- [REQUIREMENT]:
Using the article on Mets batters hit by pitches, answer the following:
(a) How many games do the Mets have left in which to overtake last year's Reds?
(b) Which team and season in the table have an HBP total of 103?
(c) Which Mets player is on the IL with a broken finger?

- [SOURCE PASSAGE]:
The Mets Are Sick and Tired of Being Hit by Baseballs

Pete Alonso
Brad Penner-USA TODAY Sports

The chase for history is on, and New York City is awash with excitement. I’m speaking, obviously, of the Mets’ pursuit of the modern era record for times hit by pitch by one team in one season. Mets hitters have been plunked 102 times this year, three shy of the record, and have 14 games left in which to overtake last year’s Reds for the all-time lead.

Top 10 Highest Team HBP Totals Since 1900
Season Team HBP
2021 CIN 105
2021 LAD 104
2008 CLE 103
2022 NYM 102
2018 TBR 101
1997 HOU 100
2021 OAK 98
2016 CHC 96
2019 NYM 95
2006 PHI 95
SOURCE: Baseball-Reference

The full list is fun, because two things immediately become apparent. First, most of the high historical HBP totals came in the past five to seven years. And second, whenever a team shows up that isn’t from the mid-2010s or later, it’s immediately obvious which historical outlier is responsible: a Craig Biggio here, a Chase Utley there, a Jason Kendall over in the corner.

The Mets are a more well-rounded lineup, with six players being hit by 10 or more pitches this year. No. 102 came on Sunday afternoon, when Pete Alonso took a fastball off the elbow, causing a benches-clearing incident and earning warnings for both dugouts. The estimable Ron Darling, on the mic for WPIX, sensed that Alonso wasn’t angry because he thought Johan Oviedo hit him intentionally, but because it was the seventh time in that weekend’s four-game series that a Met had been hit. In fact, he said, he couldn’t remember one time this season when a Met had worn a pitch and it looked malicious.

So I went back and watched all 102 Mets HBPs, and he’s right.

The Mets have been hit a lot, and some of them have been scary: Starling Marte is currently on the IL with a broken finger; Francisco Lindor got hit in the face while trying to bunt; Alonso has taken not one but two pitches to the head this year. But by and large, pitchers who hit Mets batters react with a sort of Charlie Brownish resignation, best expressed by Bryse Wilson, who’s hit three Mets in the past two weeks.

- [PROVIDED MATERIAL]:
11.26, 16.6], [11.35, 8.27, 16.54], [8.08, 7.02, 16.73], [7.17, 10.27, 16.92], [6.03, 6.17, 17.67], [9.15, 9.09, 17.59], [11.17, 10.05, 18.33], [10.08, 7.12, 18.36], [7.05, 8.24, 18.56], [8.65, 10.42, 19.43], [5.89, 6.49, 20.2], [11.09, 9.18, 20.72], [0.91, 11.23, 33.05], [0.67, 9.07, 32.34], [10.9, 11.22, 31.96], [0.91, 1.13, 31.78], [2.67, 11.03, 31.57], [2.17, 2.8, 30.61], [0.31, 9.99, 29.86], [11.47, 0.54, 29.38], [2.3, 0.84, 29.25], [3.08, 10.29, 28.82], [0.95, 11.29, 28.05], [0.44, 9.0, 27.32], [10.85, 11.19, 26.87], [0.8, 1.22, 26.68], [2.41, 11.01, 26.22], [2.12, 2.9, 25.53], [0.05, 9.74, 24.56], [11.4, 0.62, 24.43], [2.26, 0.98, 24.24], [3.02, 10.3, 23.54], [0.94, 11.41, 23.26], [0.89, 7.83, 21.69], [10.76, 11.14, 22.11], [0.93, 1.31, 21.34], [1.36, 10.47, 21.13], [3.31, 6.42, 33.05], [3.07, 4.26, 32.34], [1.28, 6.41, 31.96], [3.31, 8.35, 31.78], [5.08, 6.21, 31.57], [4.58, 10.02, 30.61], [2.72, 5.18, 29.86], [1.85, 7.76, 29.38], [4.71, 8.06, 29.25], [5.49, 5.48, 28.82], [3.35, 6.48, 28.05], [2.85, 4.18, 27.32], [1.23, 6.38, 26.87], [3.21, 8.44, 26.68], [4.79, 6.21, 26.17], [4.49, 10.07, 25.51], [2.56, 5.01, 24.6], [1.95, 7.76, 24.3], [4.85, 8.29, 22.89], [5.3, 5.44, 23.47], [3.34, 6.51, 22.99], [3.0, 2.77, 22.39], [1.77, 5.18, 21.62], [3.4, 7.29, 20.56], [4.39, 4.71, 20.96], [5.72, 1.61, 33.05], [5.48, 11.47, 32.34], [3.68, 1.59, 31.96], [5.72, 3.54, 31.78], [7.48, 1.4, 31.57], [6.98, 5.21, 30.61], [5.12, 0.37, 29.86], [4.25, 2.95, 29.38], [7.11, 3.24, 29.25], [7.89, 0.67, 28.82], [5.75, 1.67, 28.05], [5.25, 11.4, 27.32], [3.63, 1.57, 26.87], [5.61, 3.63, 26.68], [7.23, 1.44, 26.12], [6.92, 5.18, 25.5], [4.99, 0.26, 24.74], [4.46, 2.93, 24.46], [7.12, 3.4, 23.93], [7.96, 0.72, 23.32], [5.87, 1.63, 23.09], [5.43, 11.29, 22.24], [3.42, 0.34, 20.7], [5.48, 2.2, 20.74], [8.72, 0.62, 20.45], [8.12, 8.83, 33.05], [7.88, 6.66, 32.34], [6.09, 8.81, 31.96], [8.12, 10.76, 31.78], [9.89, 8.62, 31.57], [9.38, 0.4, 30.61], [7.53, 7.58, 29.86], [6.66, 10.17, 29.38], [9.52, 10.46, 29.25], [10.3, 7.89, 28.82], [8.16, 8.88, 28.05], [7.66, 6.59, 27.32], [6.04, 8.78, 26.87], [8.02, 10.84, 26.68], [9.65, 8.6, 26.21], [9.3, 0.52, 25.54], [7.03, 7.38, 24.79], [6.55, 10.03, 24.35], [9.37, 10.55, 24.31], [10.34, 7.92, 22.68], [8.29, 8.69, 23.45], [7.34, 6.92, 22.11], [5.98, 9.16, 20.51], [8.11, 10.31, 21.79], [8.94, 7.95, 20.2], [10.53, 4.02, 33.05], [10.29, 1.85, 32.34], [8.49, 4.0, 31.96], [10.53, 5.95, 31.78], [0.27, 3.81, 31.57], [11.79, 7.61, 30.61], [9.93, 2.77, 29.86], [9.06, 5.36, 29.38], [11.92, 5.65, 29.25], [0.68, 3.08, 28.82], [10.56, 4.07, 28.05], [10.06, 1.78, 27.32], [8.44, 3.97, 26.87], [10.42, 6.03, 26.68], [0.03, 3.85, 26.17], [11.74, 7.65, 25.54], [9.73, 2.8, 24.74], [8.97, 5.5, 24.19], [11.84, 5.92, 23.98], [0.56, 3.19, 23.49], [10.54, 4.19, 23.08], [10.28, 1.92, 22.18], [7.12, 4.32, 21.11], [9.63, 5.49, 21.28], [11.74, 3.65, 20.68]], "largest_force_eV_per_A": 0.054}, "notes_on_the_results": {"warnings": ["The joined cell has rearranged, moving an atom of Al in FeAl₃Si₂ by 2.2 Å and an atom of Pd in Pd₄S by 1.8 Å, and another search could end elsewhere.", "The crystals have begun to react or mix, and the values include that. These atoms have lost at least half of their shortest bonds to their own crystal, and are bonded to the other: 1 Al of FeAl₃Si₂ (from Al to Pd) and 2 Pd of Pd₄S (from S to Si).", "Alone, the slab of Pd₄S has rearranged, moving an atom of S by 1.7 Å. Its bare levels are that slab's, and the work is measured against it."]}, "run_times": ["structure search with the learned potential PET-MAD and D3 (269 atoms): 1,157 s on 16 vCPUs (Intel Xeon).", "r²SCAN+rVV10 relaxation of a slab in our DFT code, 7 runs (125 to 269 atoms): 212 to 2,247 s each on 16 vCPUs (Intel Xeon).", "r²SCAN+rVV10 single point of a slab in our DFT code, 3 runs (269 atoms): 533 to 985 s each on 60 vCPUs (AMD EPYC, Intel Xeon).", "r²SCAN+rVV10 single point of a slab in our DFT code, 4 runs (125 to 144 atoms): 321 to 374 s each on 16 vCPUs (Intel Xeon)."]}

- [TASK SOLUTION]:
(a) 14
(b) CLE, 2008
(c) Starling Marte